We stock heaps of local authors books, do events to help support local authors, pride ourselves on our book knowledge, work very hard, love books and read lots ourselves.

Mosher said "The staff recommendations do seem personal, not chain-led, and they're always helpful." and is correct. If I want to recommend a book, then I do, nobody guides or suggests what we highlight, they are personal choices. Just like an Independent.

Vanessa says " but generally I anticipate selling more Murakami than Martina Cole and more Elizabeth David than Nigella Lawson."

Great, and sincerely I do wish her luck, but I already sell way more Murakami than Cole, and plenty of David alongside Lawson. Why the need to put down other bookshops?

And redundancies are happening throughout Waterstones, it's not to be assumed that it will remain on the high street forever without customer support. All those locals employed by the branches will be looking for employment elsewhere.

Sorry Jane, I don't know the answer to Sue G's question.

Thank you Sally Zigmond.

Jane Smith said...

Oh, bugger.

I've upset both Sally Zigmond and Sara with this post and my subsequent glib comment, which wasn't my intention at all. I owe apologies to them both.

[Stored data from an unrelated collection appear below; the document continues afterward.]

# Predictions of a model fitted to DFT for possibly hypothetical materials (not calculations)

* titanium silicon carbide/O-terminated diamond(111) Schottky junction: ML-r2SCAN areal energy density of the interface -6.82 J/m^2
* Ca3Au/6H-SiC(000-1) Schottky junction: ML-r2SCAN areal energy density of the interface 1.37 J/m^2
* erbium antimonide/boron phosphide (110) Schottky junction: ML-r2SCAN areal energy density of the interface 1.49 J/m^2
* WNi4/indium arsenide (110) Schottky junction: ML-r2SCAN areal energy density of the interface 0.90 J/m^2
* ZrNi3/Ga2AsP(110) Schottky junction: ML-r2SCAN areal energy density of the interface 0.70 J/m^2
* zirconium carbide/indium arsenide (110) Schottky junction: ML-r2SCAN areal energy density of the interface 0.41 J/m^2
* PdSn3/zinc oxide (000-1) Schottky junction: ML-r2SCAN areal energy density of the interface 0.88 J/m^2
* MnSi on GaN(000-1): ML-r2SCAN areal energy density of the interface 2.35 J/m^2
* MoNi4/AlGaAs2(110) Schottky junction: ML-r2SCAN areal energy density of the interface 0.85 J/m^2
* HfRh3/diamond(001) Schottky junction: ML-r2SCAN areal energy density of the interface 3.97 J/m^2
* ScAl3 on GaSb(110): ML-r2SCAN areal energy density of the interface 0.77 J/m^2
* Mo3Os/beryllium telluride (001) Schottky junction: ML-r2SCAN areal energy density of the interface 1.74 J/m^2
* vanadium nitride/gallium arsenide (001) Schottky junction: ML-r2SCAN areal energy density of the interface 0.91 J/m^2
* Ta2Se/H-terminated diamond(001) Schottky junction: ML-r2SCAN areal energy density of the interface 0.58 J/m^2
* Be5Au/silicon(001) Schottky junction, with Hf segregation: ML-r2SCAN areal energy density of the interface 0.77 J/m^2
* molybdenum mononitride/silicon(111) Schottky junction, with S segregation: ML-r2SCAN areal energy density of the interface -3.09 J/m^2
* ScRu on Si(111), with segregated In: ML-r2SCAN areal energy density of the interface -0.45 J/m^2
* ErPt2 on GaAs(110): ML-r2SCAN areal energy density of the interface 0.49 J/m^2
* TaPd3/Ga2AsP(001) Schottky junction: ML-r2SCAN areal energy density of the interface 0.67 J/m^2
* Sr5Si3/aluminum nitride (0001) Schottky junction: ML-r2SCAN areal energy density of the interface 1.58 J/m^2
* PdSi on ZnTe(110): ML-r2SCAN areal energy density of the interface 0.79 J/m^2
* TiAl2/6H-SiC(000-1) Schottky junction: ML-r2SCAN areal energy density of the interface 1.59 J/m^2
* V3Ge/zinc oxide (000-1) Schottky junction: ML-r2SCAN areal energy density of the interface -1.15 J/m^2
* niobium-germanium/zinc oxide (10-10) Schottky junction: ML-r2SCAN areal energy density of the interface 0.19 J/m^2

Machine-learning estimates (not first-principles results):

We ran ML-r2SCAN+rVV10 on CoTeSe$_{3}$ (space group #2) and found that its cohesion energy calculated with SO coupling is 3.04 eV/atom.
We ran ML-r2SCAN on Co$_{8}$GaTe$_{2}$ (space group #10) and found that its cohesion energy calculated with SO coupling is 3.89 eV/atom.
We ran ML-r2SCAN on In$_{3}$Si$_{4}$Mo$_{6}$As$_{2}$N$_{11}$ (space group #99) and found that its cohesion energy calculated with SO coupling is 5.21 eV/atom.
When In$_{2}$Ga$_{2}$PtS$_{8}$ (space group #126) is calculated with ML-r2SCAN, the cohesion energy calculated with SO coupling is 3.61 eV/atom.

# Surrogate-model predictions for materials that may not exist (not first-principles results)

Formula	Symmetry	Case	Method	Remark	Result
single-layer SnO/Pt(111)	-	-	ML-r2SCAN+rVV10	-	work per unit area to rigidly separate the interface 2.4 J m-2
ZrGe/β-Ga2O3(100) Schottky contact	-	-	ML-r2SCAN with HSE06 band edges	this method failed a lab check	n-type Schottky barrier 0.2 eV
amorphous Ta0.6Zr0.4O2.3/4H-SiC stack	-	-	ML-r2SCAN with hybrid band edges	a learned potential made the glass; this method failed a lab check	ΔEc (Ta0.6Zr0.4O2.3 minus 4H-SiC) 0.3 eV
amorphous NiAlW (atomic ratio Ni:Al:W = 67:24:9)	-	-	ML-DFT (r2SCAN)	a learned potential made the glass	formation energy per atom -0.2 eV atom⁻¹
amorphous Si19.7Hf13.7O66.7	-	-	ML-r2SCAN+rVV10	a learned potential made the glass	formation energy per atom -3.2 eV atom⁻¹
orthorhombic AlGe2As	Pmm2	migration of the As vacancy, ion charge: 2, path: the easiest	ML-r2SCAN on a learned potential's paths	-	activation barrier for hopping 1.5 eV
InxGa1−xAs (x = 0.875)/InxGa1−xAs (x = 0.375) heterojunction, (001) orientation, at the in-plane lattice constant of InP	-	-	ML-HSE06 with spin–orbit coupling	this method failed a lab check	Ec(In0.375Ga0.625As) - Ec(In0.875Ga0.125As) 0.2 eV
SrSnO3/LaAlxSc1−xO3 (x = 0.75) heterojunction, (001) orientation, at the in-plane lattice constant of BaTi0.25Ge0.75O3	-	-	an ML model of a dielectric-dependent hybrid with spin–orbit coupling	this method failed a lab check	Ec(LaAl0.75Sc0.25O3) - Ec(SrSnO3) 2.1 eV
a-SiO2/a-HfO2 heterostructure with a ternary oxide interlayer of 75 cation% Ca and 25 cation% Sm	-	-	ML-DFT (r2SCAN)	a learned potential made the glass; this method failed a lab check; the HfO2 is largely crystalline	ΔVth -0.79 V
Re/β-Ga2O3(-201) Schottky contact	-	-	ML-DFT (r2SCAN)	-	energy per unit interface area 2.0 J m-2
rhombohedral Ti2TlC	R-3m	-	an ML model of the bands' velocities (r2SCAN, with PBEsol's spin-orbit correction)	-	ħω_p (r²SCAN) 3.6 eV
orthorhombic SrLa2CoO6(041) surface	Cmcm	from the bulk band edges	ML-hybrid DFT (HSE06)	-	ionization potential 6.1 eV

Let me try to make this clear, without sticking my feet any further in it if I can: if you read my original post you’ll notice that I didn’t criticise Waterstone’s staff at all: I just pointed out that despite the sometimes-confusing layout of independent bookshops their staff can still manage to find books that might interest their customers. No criticism of Waterstone’s was implied or intended, and I’m sorry that it’s been assumed otherwise.

I do think that there’s a big difference in the stock, and therefore the character, of the independent bookshops, which is consequently reflected in the staff. That’s not to say that they’re any better than the staff at Waterstone’s: they’re just different.

And at the risk of sounding like a retail survey, I think that the whole “shopping experience” is different when you use an independent bookshop, and I wonder why that is: I suspect it has a lot to do with the differences in the stock that the two types of shop carry, and the different business models that they operate under. But that’s for a separate blog post.

I hope that’s clarified my meaning a little, and I send virtual cookies to both Sara and Sally in the hope that they’ll forgive me for my clumsiness.

Audrey said...

Oops, slightly rubbish choice of generalisation here. I've not visited Waterstones (or anything else) in Exeter, but I do know the Edinburgh Ws branches well.

In terms of the stock being 'almost identical'... I'm guessing that Ws in Exeter doesn't devote large sections of the store (including Childrens) exclusively to Scottish writing? Ws marketing and core stock must be managed on something of a regional basis, as Scotland definitely has its own marketing team and buyers based up here.

I'm not writing this as some big celebration of Waterstonion Scottishness, but I just think it's an example of how Ws is actually more reactive to its customers than the Tesco approach assumed here.

David Dittell said...


I was in New York City last weekend and stopped by Bluestockings, a left-wing bookstore ("anarchist," according to the internet, but I noticed prices and a checkout counter) and was really impressed with how many books they had that I've absolutely never heard of and would never otherwise be exposed to.

One of the things I love at independent booksellers is the zines -- a whole different animal, but something I'll definitely not find anywhere else.